The Lady and the Tigers: The Story of the Remarkable Woman Who Served with the Flying Tigers in Burma and China, 1941-1942

· Warbird Books

About this ebook

Olga Greenlaw kept the "war diary" of the American Volunteer Group--the Flying Tigers--while those gallant mercenaries defended Burma and China from Japanese aggression during the opening months of the Pacific War. Returning to the United States in 1942, she wrote The Lady and the Tigers, which war correspondent Leland Stowe hailed as "an authoritative, gutsy and true to life story of the AVG." 

Out of print for more than half a century, her book has been brought up to date by Daniel Ford, author of  the AVG's definitive history, Flying Tigers: Claire Chennault and His American Volunteers. What's more, Ford explains for the first time where Olga and Harvey Greenlaw came from, how they became caught up in the saga of the Flying Tigers, and what happened to them after their tumultuous year with the AVG.

About the author

Born in Mexico, Olga Greenlaw moved to Los Angeles as a teenager with her mother and sisters. She married a failed-up West Point graduate and joined him in China, where in time they were recruited by Claire Chennault to help organize and manage the American Volunteer Group, a covert force of US military pilots intended to help China resist Japanese aggression.
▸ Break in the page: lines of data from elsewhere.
formula, space group, case, method, result, expt.
orthorhombic Cd₄S₃Se, Amm2, uniaxial strain ε = +1.5% along [010], PBE, lattice constant a 4.244 Å; lattice constant b 8.611 Å; lattice constant c 11.87 Å; density 4.785 g/cm³; mean distance to the nearest neighbour 2.587 Å; shortest distance from Cd to its first shell of neighbours 2.571 Å, -
tetragonal tin tetrafluoride, I4/mmm, +0.8% (001) biaxial strain, r²SCAN+D3(BJ), lattice constant a 4.105 Å; density 4.986 g/cm³; mean distance to the nearest neighbour 1.959 Å; longest distance from F to its first shell of neighbours 2.052 Å; strain normal to the (001) plane -0.064 %, "unstrained SnF4 (tetragonal, I4/mmm): a = 4.05, c = 7.93 Å, density 4.78 g/cm³ (298 K)"
β′-AgZn, Pm-3m, -, r2SCAN, lattice constant a 3.146 Å; density 9.242 g/cm³; mean distance to the nearest neighbour 2.724 Å, a = 3.156 Å (CsCl type)
hexagonal Co₃Ti₃GeSi₂, P6̄2m, -0.8% (0001) biaxial strain, PBE, lattice constant a 6.002 Å; lattice constant c 3.804 Å; density 6.286 g/cm³; mean distance to the nearest neighbour 2.412 Å; shortest distance from Ge to its first shell of neighbours 2.413 Å; longest distance from Ge to its first shell of neighbours 2.662 Å, -
triclinic Na₅H₇Se₄O₁₈, P1̄, -, r2SCAN, lattice constant a 5.923 Å; lattice constant b 7.238 Å; lattice constant c 9.835 Å; density 3.042 g/cm³; mean distance to the nearest neighbour 1.504 Å; shortest distance from Na to its first shell of neighbours 2.265 Å, "a = 5.954 Å (diffraction, on the paper's own axes)"
tetragonal MoTiSr₃O₇, I4mm, -, PBE, lattice constant a 3.941 Å; lattice constant c 20.81 Å; density 5.330 g/cm³; mean distance to the nearest neighbour 2.131 Å, -
tetragonal AlInSb₂, P4̄m2, -1% (110) biaxial strain, PBEsol, lattice constant a 4.488 Å; lattice constant c 6.260 Å; density 5.076 g/cm³; mean distance to the nearest neighbour 2.708 Å; shortest distance from In to its first shell of neighbours 2.796 Å; longest distance from In to its first shell of neighbours 2.796 Å, -
AgLaNb2O7, I-4m2, at 10 GPa, PBEsol, lattice constant a 3.831 Å; lattice constant c 19.95 Å; density 6.179 g/cm³; mean distance to the nearest neighbour 1.994 Å; shortest distance from O to its first shell of neighbours 1.782 Å; longest distance from O to its first shell of neighbours 2.195 Å, -
orthorhombic Ni₆MnNb₂As₄, Pmn2₁, -, PBE, lattice constant a 3.641 Å; lattice constant b 9.218 Å; lattice constant c 10.61 Å, -
trigonal HgSiN₂, P3m1, 10 GPa, PBE, lattice constant a 3.055 Å; lattice constant c 5.885 Å; density 8.962 g/cm³; mean distance to the nearest neighbour 1.836 Å; shortest distance from N to its first shell of neighbours 1.622 Å; longest distance from N to its first shell of neighbours 1.878 Å, -
rhombohedral AlGa₃InSb₅, R3m, +1% (0001) biaxial strain, PBE, lattice constant a 4.504 Å; lattice constant c 54.34 Å; density 5.007 g/cm³; mean distance to the nearest neighbour 2.712 Å; shortest distance from Ga to its first shell of neighbours 2.690 Å; longest distance from Ga to its first shell of neighbours 2.737 Å, -
Hf3NbO8, Pmm2, -, PBE, lattice constant a 3.587 Å; lattice constant b 7.162 Å; lattice constant c 5.199 Å; density 9.404 g/cm³; mean distance to the nearest neighbour 2.050 Å; shortest distance from Nb to its first shell of neighbours 2.026 Å, -
tetragonal PTO, P4mm, +1.2% (001) biaxial strain, LDA, lattice constant a 3.911 Å; lattice constant c 3.960 Å; density 8.307 g/cm³; mean distance to the nearest neighbour 2.013 Å; shortest distance from O to its first shell of neighbours 1.800 Å; longest distance from O to its first shell of neighbours 1.970 Å, "unstrained PbTiO3 (P4mm): density 7.9 g/cm³ (single crystal); unstrained PbTiO3 (tetragonal perovskite, P4mm): a = 3.902, c = 4.156 Å (single crystal, 298 K, neutron diffraction)"
trigonal MoTaHfC₃, P3̄m1, 10 GPa, r2SCAN, lattice constant a 3.146 Å; lattice constant c 15.33 Å; density 12.42 g/cm³; mean distance to the nearest neighbour 2.203 Å; shortest distance from C to its first shell of neighbours 2.157 Å; longest distance from C to its first shell of neighbours 2.285 Å, -
α-quartz silicon dioxide, P3₂21, -, LDA, lattice constant a 4.852 Å; lattice constant c 5.350 Å; density 2.744 g/cm³; mean distance to the nearest neighbour 1.603 Å; shortest distance from O to its first shell of neighbours 1.603 Å; longest distance from O to its first shell of neighbours 1.608 Å, "a = 4.913, c = 5.405 Å (low quartz (α quartz)), density 2.651 g/cm³ (β-quartz (low-temperature, trigonal), single crystal, 293 K)"
orthorhombic Zr₂SnHfO₆S₂, Fmm2, -, PBEsol, lattice constant a 7.254 Å; lattice constant b 7.524 Å; lattice constant c 12.71 Å; density 6.125 g/cm³; mean distance to the nearest neighbour 2.078 Å, -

Daniel Ford has spent a lifetime studying the wars of the past hundred years. He was a reporter in Vietnam, earned a master's degree in War Studies from King's College London, and wrote the definitive history of Claire Chennault and the Flying Tigers. He edited and annotated The Lady and the Tigers with the help of Olga Greenlaw's sister, Alicia Schweizer, who is now buried in Arlington National Cemetery.